Tuesday, Oct 22, 2019

Utopian Ecologies

The ninth National Exhibition, “NE9: The Fruit and the Seed”, opened on December 13, 2018, and the reception was quite honestly overwhelming in the abundance of bodies, spirits and minds present. As we approach this penultimate exhibition on the way to the 10th National Exhibition, this particular biennial’s harvest has been ripe with unabashed representations of self, social critique and calls for action – all of which bear hopeful tidings for its next, landmark iteration of this key survey in checking the pulse of art in The Bahamas.

Part garden, part spaceship, part act of love and care, Alex Timchula’s contribution to the NE9 is a living, growing representation of a utopian dream. In a hand-made structure, built by Timchula and her skillful team of craftsmen over the past two months before the start of the exhibition, piece by piece visitors were able to witness the growth of this artwork from the ground up, but also the growth of the plants secured within it. This is no ordinary planter, however, as Timchula has carefully selected native and non-native species to live together harmoniously, calling the sculpture their home. It’s a loving kind of ecology, and the message is a clear one of unity and tolerance and making space – and a welcomed one for the holidays.

Looking to work in the NE9 like Timchula’s, or the works of Saskia D’Aguilar and Jenna Chaplin, one thing becomes very clear – non-native does not always equate to invasive, and in the right settings these plants become less of an ill-perceived environmental terror and instead prove more useful and often beautiful than we might initially allow ourselves to think. Many of the plants we hold dear as iconic symbology of the Caribbean are very much not of this region: poincianas from Madagascar (where they are, surprisingly, endangered in the wild), coconuts from South Asia, pineapples from South America. All are staples in the imagery that comes to mind in the Caribbean imaginary, but all are not endemic to this space. Yet, many of us can’t imagine the Caribbean without them – and god forbid, without the fruit too!

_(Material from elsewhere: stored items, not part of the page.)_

Compound  Symmetry  Method  Density [g/cm³]
tetragonal PdPb15S32  I4, No. 79  ML-HSE06  6.02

Output of a DFT surrogate for possibly hypothetical materials:

ML-r²SCAN run on TaAlSrBaO6 (P4/nmm) finished: effective mass (holes) = 1.7 mₑ
ML-HSE06 with spin–orbit coupling run on junction between In0.875Al0.125P and GaAs, (001) orientation, at the in-plane lattice constant of GaAs (remark: this method failed a lab check) finished: valence-band offset (In0.875Al0.125P minus GaAs) = -0.4 eV
ML-r2SCAN with HSE06 band edges run on RbZn2BO3Cl2 (R32), Be_B center (remark: further charges may be stable) finished: (0/−) thermodynamic transition level above the valence band edge = 2.0 eV
ML-r²SCAN run on a-CuBiGe (atomic ratio Cu:Bi:Ge = 42:25:33) (remark: a learned potential made the glass) finished: static relative permittivity = 24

Q: What does ML-r2SCAN+rVV10 with HSE06 band edges give for the tetragonal TlSe(100)/orthorhombic Rb$_2$S$_3$(110) heterointerface?
A: The ΔE$_v$ (TlSe relative to Rb$_2$S$_3$) is 0.09 eV.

Timchula’s “Sculpture For Plants” is a reminder too that many of the people we consider a part of this place come from elsewhere, that we all, for the most part, come from elsewhere. Not unlike her living, growing sculpture with roots and leaves climbing across its surface, so too can we imagine that one day we as peoples from other places can live and grow together in a space made for us. Much of the outside world views the Caribbean as such a place, where racial and national mixings have created a unified people – and in some ways they are right, but as this space was not built for us in the way that Timchula’s sculpture has been built for the plants; we cannot thrive on a space that was intended for others as tourist economies so often dictate. With a history of tourism and colonialism that is centuries old, building a new space can often feel quite daunting, feeling that we have to dig and sift through the sediment of rough and rocky history to find good earth again.

Though Timchula’s sculpture is idealistic, it is a healthier idealism that we should perhaps work towards, and one that can and should temper our cynicism about the Caribbean and The Bahamas’ place within it. As the native thatch palm sits atop this harmonious community of plants, so too can we perhaps remember to sit our love of this landscape and the truth of its beginnings at the top of our own construction of this space.

“NE9: The Fruit and the Seed” is on view through March 31, 2019, giving plenty opportunity to watch the growth and changes in Alex Timchula’s living sculpture in the NAGB Sculpture Park.